# [Assignment]
Start with the first line of the data and end with the line that holds "its 4 nearest"; write out each one exactly.

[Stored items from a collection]
○ ○ ○ ○ ○

{"compound": "rhombohedral CuFeC2O6", "space_group": "R-3, No. 148", "system": "cell parameters taken from MnFeC2O6", "method": "GGA-PBE", "mean distance to the nearest neighbour [Å]": 1.476, "mean distance from the Cu site to its 6 nearest neighbours [Å]": 2.264}
{"compound": "scheelite-type KO4I", "system": "cell parameters taken from KO4Br", "method": "GGA-PBEsol", "remark": "doubtful", "mean distance to the nearest neighbour [Å]": 1.963, "mean distance from the I site to its 4 nearest neighbours [Å]": 1.819}
{"compound": "monoclinic ordered FeS0.5Se0.5", "space_group": "P21/m, No. 11", "method": "revPBE", "density of states within about 0.4 eV of the Fermi level [states/eV per atom]": 0.614, "largest spin moment on one atom [μB]": 2.625}
{"compound": "tetragonal Cd3SnS2Te2", "space_group": "P4/mmm, No. 123", "method": "PET-OMat-S (machine-learned potential)", "shear modulus (Hill average) [GPa]": 21.89, "Young's modulus (Hill average) [GPa]": 57.32, "elastic constant C11 [GPa]": 87.71, "elastic constant C12 [GPa]": 39.17, "elastic constant C13 [GPa]": 33.13, "elastic constant C33 [GPa]": 69.19}
{"compound": "monoclinic AsInP2", "space_group": "Cm, No. 8", "method": "GGA-PBEsol", "computed band gap [eV]": 0.0}
{"compound": "orthorhombic ordered Zr0.5Ti0.5Si", "space_group": "Pmmm, No. 47", "method": "GGA-PBE", "longest distance from Si to its first shell of neighbours [Å]": 2.957}
{"compound": "tetragonal NaSnIBr2", "space_group": "P4/mmm, No. 123", "method": "PET-MAD-S 1.6 (machine-learned potential)", "remark": "without LO-TO splitting", "highest zone-center phonon [cm-1]": 77}
{"compound": "trigonal Pt2NiCuAl5", "space_group": "P3m1, No. 156", "system": "P = 4.5 GPa", "method": "PW91", "computed band gap [eV]": 0.0}
{"compound": "tetragonal FePd3Cu3Al", "space_group": "P-4m2, No. 115", "method": "GGA-PBEsol", "volume [Å³/atom]": 13}
{"compound": "monoclinic HfZrTi2N2", "space_group": "P21, No. 4", "system": "biaxial ε∥ = -1.2%, (010) plane", "method": "GGA-PBE", "lattice constant a [Å]": 5.152, "lattice constant b [Å]": 5.228, "lattice constant c [Å]": 6.252, "density [g/cm³]": 7.760, "mean distance to the nearest neighbour [Å]": 2.136, "shortest distance from Hf to its first shell of neighbours [Å]": 2.220}
{"compound": "HgPbSTe", "space_group": "R3m", "method": "PET-OMat-S (machine-learned potential)", "elastic constant C11 [GPa]": 44.03, "elastic constant C12 [GPa]": 23.30, "elastic constant C13 [GPa]": 14.10, "elastic constant C33 [GPa]": 27.76, "elastic constant C44 [GPa]": -5.63}
{"compound": "Heusler TmAg2In", "method": "GGA-PBEsol", "density of states within about 0.2 eV of the Fermi level [states/eV per atom]": 2.548, "mean Fermi velocity [10⁵ m/s]": 1.373, "spin polarisation near the Fermi level [%]": -82.15, "shear modulus (Hill average) [GPa]": 20.43, "Young's modulus (Hill average) [GPa]": 56.28, "elastic constant C11 [GPa]": 89.28}
{"compound": "rhombohedral ordered Ge0.25Si0.75", "space_group": "R3m, No. 160", "system": "biaxial ε∥ = +2%, (0001) plane", "method": "Tersoff (force field)", "lowest optical phonon at the zone centre (negative if imaginary) [cm⁻¹]": 139.3}
{"compound": "SiSe2", "space_group": "I-42d", "system": "on the lattice of SiS2", "method": "GW (G0W0@PBE)", "computed smallest direct gap [eV]": 2.141}
{"compound": "orthorhombic ordered ZnS0.5Se0.5", "space_group": "Pmn21, No. 31", "method": "r²SCAN", "formation energy [eV/atom]": -0.9}
{"compound": "half-Heusler HfPtGe", "method": "LDA", "Poisson's ratio (Hill average)": 0.328, "longitudinal speed of sound in a polycrystal [km/s]": 4.466, "transverse speed of sound in a polycrystal [km/s]": 2.259, "elastic Debye temperature [K]": 284.5}
{"compound": "Rb2SBr3I3", "space_group": "R3m", "system": "+1.5% shear strain between [0001] and [1-100]", "method": "PBE0@PBE", "computed smallest direct gap [eV]": 2.446}
{"compound": "rhombohedral SrMgSe2", "space_group": "R-3m, No. 166", "system": "+1.5% biaxial (0001) strain at constant perpendicular cell length", "method": "PBEsol+D3", "energy relative to the unstrained cell [meV/atom]": 4.452, "mean in-plane stress, positive in tension [GPa]": 1.815}
{"compound": "tetragonal ordered GaP0.5As0.5", "space_group": "P-4m2, No. 115", "system": "biaxial ε∥ = +0.5%, (100) plane", "method": "GGA-PBE", "hole mass (harmonic mean over directions) [m_e]": 0.109, "energy relative to the unstrained cell [meV/atom]": 0.505, "mean in-plane stress, positive in tension [GPa]": 0.761}
{"compound": "cubic LiH", "space_group": "Fm-3m, No. 225", "method": "LDA", "volume [Å³/atom]": 8, "experiment": "volume = 8.16 Å³/atom (diffraction)"}
{"compound": "Ga4PAsSb2", "space_group": "P3m1", "method": "PET-MAD-S 1.6 (machine-learned potential)", "shear modulus (Hill average) [GPa]": 35.61, "Young's modulus (Hill average) [GPa]": 88.74, "elastic constant C11 [GPa]": 107.3, "elastic constant C12 [GPa]": 37.13, "elastic constant C13 [GPa]": 25.64, "elastic constant C33 [GPa]": 133.5}
{"compound": "trigonal Ge5Sn7", "space_group": "P3m1, No. 156", "method": "PET-OMAD-S (machine-learned potential)", "volume [Å³/atom]": 30}
{"compound": "MgBi", "space_group": "P-6m2", "system": "-2% biaxial strain in the (0001) plane", "method": "PET-OMAD-S (machine-learned potential)", "energy relative to the unstrained cell [meV/atom]": 1.309, "mean in-plane stress, positive in tension [GPa]": -0.310}
{"compound": "orthorhombic ZnHgSTe", "space_group": "Pmm2, No. 25", "method": "LDA", "volume [Å³/atom]": 26}
{"compound": "orthorhombic Ti3W4", "space_group": "Fmmm, No. 69", "system": "uniaxial [001] strain of -1.6%", "method": "PET-MAD-S 1.6 (machine-learned potential)", "energy relative to the unstrained cell [meV/atom]": 2.632, "uniaxial stress, positive in tension [GPa]": -3.258}
{"compound": "3R-MoS2", "space_group": "R3m", "system": "+0.75% shear strain between [0001] and [11-20]", "method": "SevenNet-l3i5+D3(BJ) (machine-learned potential)", "remark": "without LO-TO splitting", "highest zone-center phonon [cm-1]": 460, "experiment": "unstrained MoS2 (P63/mmc): highest zone-centre phonon = 470 cm⁻¹ (300 K, infrared reflectivity)"}
{"compound": "tetragonal HfTiSnSiO8", "space_group": "I-4m2, No. 119", "system": "P = 12 GPa", "method": "GGA-PBEsol", "lattice constant a [Å]": 6.386, "lattice constant c [Å]": 6.339, "density [g/cm³]": 6.439, "mean distance to the nearest neighbour [Å]": 1.791, "shortest distance from O to its first shell of neighbours [Å]": 1.619, "longest distance from O to its first shell of neighbours [Å]": 1.896}
{"compound": "trigonal Ga2InN3", "space_group": "P-3m1, No. 164", "method": "PET-OMat-S (machine-learned potential)", "formation energy [eV/atom]": 0.1}
{"compound": "monoclinic Sr2HfRuO6", "space_group": "C2/m, No. 12", "system": "+4.5% biaxial (001) strain at constant perpendicular cell length", "method": "GGA-PBEsol", "computed band gap [eV]": 0.0}
{"compound": "cubic Ir2Sb", "space_group": "Fm-3m, No. 225", "method": "MACE-MPA-0 (machine-learned potential)", "longitudinal speed of sound in a polycrystal [km/s]": 4.080, "transverse speed of sound in a polycrystal [km/s]": 1.900, "elastic Debye temperature [K]": 241.6}
{"compound": "rhombohedral BaPbH6", "space_group": "R-3m, No. 166", "method": "GGA-PBE", "remark": "doubtful", "density of states within about 0.2 eV of the Fermi level [states/eV per atom]": 0.026}
{"compound": "trigonal In3AlP3As", "space_group": "P3m1, No. 156", "system": "+1.5% [0001] uniaxial strain, lateral dimensions fixed", "method": "r²SCAN", "hole mass (harmonic mean over directions) [m_e]": 0.206, "energy relative to the unstrained cell [meV/atom]": 2.456, "uniaxial stress, positive in tension [GPa]": 2.117}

○ ○ ○ ○ ○

# [Worked solution]
{"compound": "rhombohedral CuFeC2O6", "space_group": "R-3, No. 148", "system": "cell parameters taken from MnFeC2O6", "method": "GGA-PBE", "mean distance to the nearest neighbour [Å]": 1.476, "mean distance from the Cu site to its 6 nearest neighbours [Å]": 2.264}
{"compound": "scheelite-type KO4I", "system": "cell parameters taken from KO4Br", "method": "GGA-PBEsol", "remark": "doubtful", "mean distance to the nearest neighbour [Å]": 1.963, "mean distance from the I site to its 4 nearest neighbours [Å]": 1.819}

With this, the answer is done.